Olympics 2022
Here’s How Much Olympic Medals Are Actually Worth
The gold, silver, and bronze medals are priceless to their winner — and valuable-ish to anyone else.
Standing on an Olympic podium, a shiny medal gleaming in the sun, a national anthem playing in the background: winning an Olympic medal looks, unquestionably, cool as hell. And with Team USA expected to take a substantial haul of medals at the 2021 Olympics, those pretty circles of metal — and their value — are coming under the spotlight. What’s an Olympic medal really worth, particularly when the stadium’s emptied and the crowds have gone home?
The answer is, obviously, priceless, at least to the person who won them with their sweat and strategy. But to collectors and enthusiasts, the Olympic medals are worth cold, hard, cash. If there’s a particularly inspirational or impressive athlete attached, the value of an Olympic medal can absolutely soar — but it kinda depends on who’s buying.
What’s An Olympic Medal Really Worth?
It may surprise you to know that when athletes bite into their gold medals in photos, they’re actually chomping into a thin veneer of gold on a silver base. The Tokyo 2021 Olympic gold medal design comprises six or so grams of gold layered over 550 grams of silver, according to the designer. The silver medals, meanwhile, uses 550g of silver, while the bronze medals weigh 450g (and are actually made with red brass, not literal bronze). The last time an Olympic gold medal was made of pure gold was back in 1912, per the Guinness Book of Records; they’ve been silver coated in gold ever since.
What does that translate to in terms of $$$, though? If you (gasp!) melted them down, the precious metals in Olympic medals would command a wide range of prices. Six grams of gold in 2021 is worth around $380, according to Bloomberg, while 550 grams of silver is around $450, so a gold medal rings in at around $830, as far as the value of the pure metal goes. A bronze medal weighing 450g is a little less than a pound of red brass, which is worth between $2 and $2.50 in scrap. (Womp, womp.)
The medals aren’t just worth their weight in the metals they’re made from (which, it seems, is less than you’d think). If you’re a member of Team USA and take home a medal, you’ll also walk away with some cash. U.S. athletes at the Olympics and Paralympics in 2021 will receive $37,500 for a gold medal, $22,500 for a silver, and $15,000 for a bronze, according to Team USA policy.
How Much Do Olympic Medals Sell For?
The value of the medal, though, goes way beyond the actual precious materials. If an athlete sells their medals — which doesn’t happen a lot — the price they’ll fetch depends a lot on the Olympic Games they were won at, the sport, and the person who nabbed them.

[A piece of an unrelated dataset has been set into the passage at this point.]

Predictions of a model fitted to DFT for real and hypothetical materials

According to ML-r²SCAN, Co-Bi-P-Al metallic glass (32 at.% Bi, 18 at.% P and 5 at.% Al, balance Co) (remark: a learned potential made the glass) has a ΔEf of 0.06 eV atom⁻¹. According to ML-r²SCAN, the (001) surface of Os3As2S4 [P21] (from the bulk band edges) has a valence band maximum below the vacuum level of 5.27 eV. At the ML-GGA-PBEsol level, HfVPd6 [P4/mmm] shows a G of 94 GPa. According to ML-r2SCAN+rVV10 with HSE06 band edges, the MgMoO4(110)/BaMoO4(001) interface has a ΔEv (film relative to the substrate) of 0.36 eV. According to ML-HSE, Ba2GeO4 (201) [Cmce] (from the bulk band edges) has a valence band maximum below the vacuum level of 5.48 eV. At the ML-r²SCAN level, Ba5(GaO3)3Br [C2221] shows a G of 33.3 GPa. According to ML-r2SCAN with HSE06 band edges, the Zr5Si3–AlGaN2(0001) interface (remark: this method failed a lab check) has a barrier height ΦBn of 0.72 eV. According to ML-r²SCAN, Ag5(VO4)Se (102) [P4/nmm] (from the bulk band edges) has a valence band maximum below the vacuum level of 5.45 eV. At the ML-r²SCAN level, Ca4Mg10Te13OsSe4 [R3m] shows an estimated energy band gap of 0.54 eV. According to ML-r²SCAN, MnNi14Sb [P4/mmm] has a plasma frequency of 3.96 eV. At the ML-r²SCAN level, Bi7Nb3O18 (010) [C2/m] shows a specific surface energy of 0.63 J/m^2. According to ML-r²SCAN, PtCuAu2 (110) [P4mm] has a specific surface energy of 1.30 J/m^2. At the ML-HSE level, amorphous Y58S42 oxide (remark: a learned potential made the glass) shows an estimated band gap including tail states of 5.56 eV. At the ML-r²SCAN level, the largely disordered Pt3Ta/Al2O3 interface, with 2 interfacial O atoms per nm² (remark: a learned potential made the glass) shows an unrelaxed interfacial separation energy per unit area of 2.75 J/m^2. At the ML-r²SCAN level, Sr6Mg23 [Fm-3m] (remark: without LO-TO splitting) shows a highest Γ-point phonon frequency of 264 cm^-1. At the ML-r²SCAN level, Sr2HoSbO6 [Fm-3m] shows a bulk modulus B of 151 GPa. According to ML-r2SCAN with HSE06 band edges, a F self-interstitial in NaAuF4 [I4/mcm] (remark: further charges may be stable) has an acceptor ionization energy (0/−1) of 2.38 eV. According to ML-r2SCAN+rVV10, Cs2LiInSb2 [Ibam] (remark: without LO-TO splitting) has a highest Γ-point phonon frequency of 258 cm^-1. According to ML-HSE, SiTeS (010) [P2_1/c] (from the bulk band edges) has a valence band maximum below the vacuum level of 6.10 eV. At the ML-HSE06 with spin–orbit coupling level, the Hg0.125Zn0.8125Mg0.0625Se/Al0.5Ga0.5As0.5625Sb0.4375 heterojunction grown on AlAs(001) (remark: this method failed a lab check) shows a ΔEv (first layer relative to the second layer) of -1.17 eV. At the ML-r2SCAN+rVV10 level, CoPt(001) with a Cr5B3(001) overlayer (remark: this method failed a lab check) shows an ideal work of separation of 5.92 J/m^2. At the ML model of a dielectric-dependent hybrid with spin–orbit coupling level, the SrHfO3/KTaO3 heterojunction grown on La0.5Bi0.5ScO3(001) (remark: this method failed a lab check) shows a ΔEc (second layer relative to the first layer) of -2.37 eV. According to ML-GGA-PBEsol, CaY2Sn4C2 [I4/mmm] has a ρ(300 K) of 25.0 uOhm cm. According to ML-r2SCAN+rVV10, monolayer BiOCl contacted by Cu(100) has an unrelaxed separation energy per unit area of 0.47 J/m^2.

Per the Guinness World Records, the most expensive Olympic medal ever sold was one of four gold medals won by Jesse Owens, the African-American sprinter who dominated the 1936 Olympic Games in Berlin, Germany. One of those golds sold at auction in 2013 for around $1.46 million to Ron Burkle, co-owner of the NHL Pittsburgh Penguins. An Olympic gold medal from the Athens Games in 2004 has a collector’s value of around $16,500, while a silver from Munich in 1972 is $6,000. Money reported in 2018 that gold medals tend to sell for between $20,000 and $50,000 at auction. Medals attached to particular names or stories attract higher prices: in 2021, two Olympic gold medals won by Cuban athletes, Iván Pedroso and Leuris Pupo, each fetched over $70,000 at auction.
But just having an Olympic medal in your garage doesn’t mean you have a goldmine. Money noted that Winter Olympic medals tend to be worth less at auction than Summer ones, though it depends on the athlete and occasion. And medals that have been stripped from their recipients — like Lance Armstrong’s 2000 Olympic medal, which was taken away in 2013 after he admitted to drug-taking — actually have to be returned to the Olympic Committee, per IOC rules; they can’t be sold.
So if you spot a medal in the wild, chances are it’ll be in a display case, or around the neck of the athlete who won it. Nabbing a selfie with it gleaming in the background? Priceless.